Quote of the day—In Chains @InChainsInJail

Imagine thinking “encouraging minorities to build their own firearms in order to defend themselves” is a “fascist” position to take.

These people are insane.

In Chains @InChainsInJail
Tweeted on September 13, 2022
[This was in response to this tweet by coderedamerica.com@coderedamerica

Replying to @RICECUTTA0 @OleGelo5 and @POTUS

@FBI @FBIWFO here is a great thread to follow especially with people like @SamuelWhittemo3 involved. Nothing spells fascist like a maga follower pretending to be a christian and promoting ghost guns.

Words mean things and there are dictionaries which can be referenced determine those meanings when you are unsure. But some people see words meaning whatever suits their purpose as the time. Others see them as just sounds they make which give them some sort of satisfaction.

My first awareness of this was in conversations I attempted to follow with a particular family. Read my comments at that link!

This family trait was a source of considerable bafflement and some amusement to me. But things didn’t really “click” for me until, as I reported in the linked post, I was told my inability to resolve a contradiction in what someone had said was unimportant:

Oh Joe, it doesn’t matter. We are just talking.

They were just making sounds at each other. It was sort of like humming to a baby to help it go to sleep.

Casual conversation is one thing. Legal definitions is another. My first recollection of having frustrations with this was in “assault weapon” ban of ‘94. What does “shall not be infringed” mean to these people? The issue was brought into clarity when I realized it was, at least sometimes, deliberate deception using the definition of words.

Other examples:

See also, Speech Is Not Violence by John Stossel.

And redefining, or perhaps more accurate in many cases “undefining”, words applies to people who job depends upon the precise meaning of words.
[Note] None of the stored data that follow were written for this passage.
First-principles data

| Crystal | System | Theory | Remark | Result |
|---|---|---|---|---|
| a-In–Ga–Zn–O with cation ratio In:Ga:Zn = 3:1:1 | O atom (bonded to 3 In at 2.05 to 2.09 Å), quenched sample no. 2, free of defects | LAK on r2SCAN geometries | such values missed their lab check; a learned potential made the glass | electric quadrupole coupling constant C_Q of the O-17 nucleus 3.23 MHz |
| Ga2O3 in the amorphous state | O atom (bonded to 3 Ga; 3.03 Å from the defect) at an O vacancy (charge +2; the missing O was bonded to 3 Ga; nearest metals Ga at 2.3 Å, Ga at 2.4 Å, Ga at 2.7 Å, Ga at 3.0 Å and Ga at 3.3 Å) | HSE06 on r2SCAN geometries | such values missed their lab check; a learned potential made the glass | electric quadrupole coupling constant C_Q of the O-17 nucleus 4.29 MHz |
| amorphous GaZnO_x (Ga/Zn = 1/5) | O atom (neighbours Zn at 1.83 Å (which has 3 O), Zn at 1.89 Å (5 O), Zn at 1.94 Å (4 O); 3.22 Å from the defect) at an O vacancy (charge +2; the missing O was bonded to 4 Zn; nearest metals Zn at 2.3 Å, Zn at 2.7 Å, Zn at 2.8 Å, Zn at 3.4 Å and Zn at 3.7 Å) | LAK on r2SCAN geometries | such values missed their lab check; a learned potential made the glass | electric quadrupole coupling constant C_Q of the O-17 nucleus 3.23 MHz; asymmetry parameter η of the electric field gradient tensor 0.64 |
| amorphous In-Ga-Zn oxide (In:Ga:Zn = 1:2:1) | O atom (bonded to 2 Ga and 1 Zn; 2.56 Å from the defect) at interstitial H (charge -1; as H on metal; nearest metals In at 1.8 Å, Ga at 2.2 Å, Ga at 2.7 Å, Zn at 3.1 Å and In at 3.1 Å) | LAK on r2SCAN geometries | such values missed their lab check; a learned potential made the glass; usually not the lowest form at this charge | electric quadrupole coupling constant C_Q of the O-17 nucleus 4.23 MHz |
| reduced-density amorphous InGaZnO4 (ρ = 5.53 g cm⁻³) | O atom (bonded to 1 In, 1 Ga and 1 Zn; 3.72 Å from the defect) at an O vacancy holding one H (charge +1; as H on metal; the missing O was bonded to 2 In and 1 Zn; nearest metals In at 1.9 Å, In at 2.0 Å, In at 3.2 Å, Zn at 3.4 Å and In at 3.4 Å) | HSE06 on r2SCAN geometries | such values missed their lab check; a learned potential made the glass; includes a lasting rearrangement of the glass | electric quadrupole coupling constant C_Q of the O-17 nucleus 3.56 MHz |
| amorphous InGaO_x (In/Ga = 2/1) | O atom (bonded to 2 In and 1 Ga at 1.94 to 2.14 Å), quenched sample no. 1, free of defects | HSE06 on r2SCAN geometries | such values missed their lab check; a learned potential made the glass | electric quadrupole coupling constant C_Q of the O-17 nucleus 4.27 MHz |
| amorphous In-Ga-Zn oxide (In:Ga:Zn = 5:1:3) | O atom (bonded to 3 In and 1 Zn; 2.71 Å from the defect) at interstitial H (charge -1; as H on metal; nearest metals Zn at 1.6 Å, Zn at 1.7 Å, Zn at 2.9 Å, In at 2.9 Å and Ga at 3.0 Å) | HSE06 on r2SCAN geometries | such values missed their lab check; a learned potential made the glass; usually not the lowest form at this charge | electric quadrupole coupling constant C_Q of the O-17 nucleus -1.35 MHz |
| amorphous In-Ga-Zn oxide (In:Ga:Zn = 2:1:2) | O atom (bonded to 3 In and 1 Zn at 1.98 to 2.27 Å), defect-free, quenched sample 1 | r2SCAN meta-GGA | such values missed their lab check; a learned potential made the glass | electric quadrupole coupling constant C_Q of the O-17 nucleus 1.28 MHz; asymmetry parameter η of the electric field gradient tensor 0.08 |
| amorphous InGaO_x (In/Ga = 1/1) | O atom (bonded to 1 In and 2 Ga; 3.46 Å from the defect) at an O vacancy holding one H (charge -1; as H on metal; the missing O was bonded to 3 In and 1 Ga; nearest metals Ga at 1.7 Å, In at 1.8 Å, In at 2.5 Å, Ga at 3.6 Å and Ga at 3.7 Å) | LAK on r2SCAN geometries | such values missed their lab check; a learned potential made the glass; metals trap two of the electrons, and in HSE06 such forms are almost never as stable as charge +1 | electric quadrupole coupling constant C_Q of the O-17 nucleus 4.45 MHz |
| a-In–Ga–Zn–O with cation ratio In:Ga:Zn = 2:2:1 | O atom (bonded to 1 In and 2 Ga at 1.86 to 2.09 Å), quenched sample no. 3, free of defects | HSE06 on r2SCAN geometries | such values missed their lab check; a learned potential made the glass | electric quadrupole coupling constant C_Q of the O-17 nucleus 3.04 MHz |
| amorphous GaZnO_x (Ga/Zn = 2/1) | O atom (bonded to 2 Ga and 1 Zn; 2.83 Å from the defect) at an O vacancy holding one H (charge -1; as H on metal; the missing O was bonded to 2 Ga and 1 Zn; nearest metals Ga at 1.4 Å, Zn at 1.5 Å, Ga at 2.1 Å, Zn at 3.1 Å and Ga at 3.3 Å) | r2SCAN meta-GGA | such values missed their lab check; a learned potential made the glass; metals trap two of the electrons, and in HSE06 such forms are almost never as stable as charge +1 | electric quadrupole coupling constant C_Q of the O-17 nucleus 4.97 MHz; asymmetry parameter η of the electric field gradient tensor 0.47 |
| amorphous InZnO_x (In/Zn = 1/2) | O atom (bonded to 2 In and 2 Zn; 2.95 Å from the defect) at interstitial H (charge -1; as a hydroxyl; nearest metals Zn at 2.4 Å, In at 2.4 Å, In at 2.8 Å, Zn at 3.0 Å and In at 3.0 Å) | r2SCAN meta-GGA | such values missed their lab check; a learned potential made the glass; it may ionize in a larger cell; metals trap two of the electrons, and in HSE06 such forms are almost never as stable as charge +1; the sign means little, as η is near 1 | electric quadrupole coupling constant C_Q of the O-17 nucleus 1.18 MHz; asymmetry parameter η of the electric field gradient tensor 0.94 |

As much clarity as I discovered on my own since my first awareness 30 or 40 years ago, this is not a new thing. Greater minds than mine made the practice far more clear pointed out the dangers. Lewis Carroll is one such example in his book Through the Looking Glass:

“When I use a word,’ Humpty Dumpty said in rather a scornful tone, ‘it means just what I choose it to mean — neither more nor less.’

’The question is,’ said Alice, ‘whether you can make words mean so many different things.’

’The question is,’ said Humpty Dumpty, ‘which is to be master — that’s all.”

Circling back to the QOTD by In Chains above is something my daughter Jaime asked of me a few days ago:

Please look up the definition of “fascism” in your old timey dictionary*.

Here is the result:

Fascism The principles or methods of the Fascisti—Fascist, I. A member of the Fascisti. II. Of or pertaining to the Fascisti.

Fascisti … The members of a patriotic society in Italy, animated by a strong national spirit, and organized in connection with a repressive movement directed against the socialists and communists and the disturbances excited by them during 1919 and the years following, which regarded the government as criminally negligent in failing to deal with these disturbances, and took measure on its own account, often violent ones, to combat them, and which developed into a powerful party obtaining political control of the country in Oct., 1922, under its founder and leader, Benito Mussolini, as prime minister; hence, the members of a similar society or party elsewhere.

This definition is not the same as what is commonly used today but perhaps it has a hint of something more accurate than many people think. The people being called fascists typically are opposed to socialism and communism. But the violence component does not appear to have manifested itself.

So, is In Chains correct when he says, “These people are insane.”? Perhaps. I’m nearly certain some people redefining or undefining words have mental issues. Others, perhaps most, wish to be the master.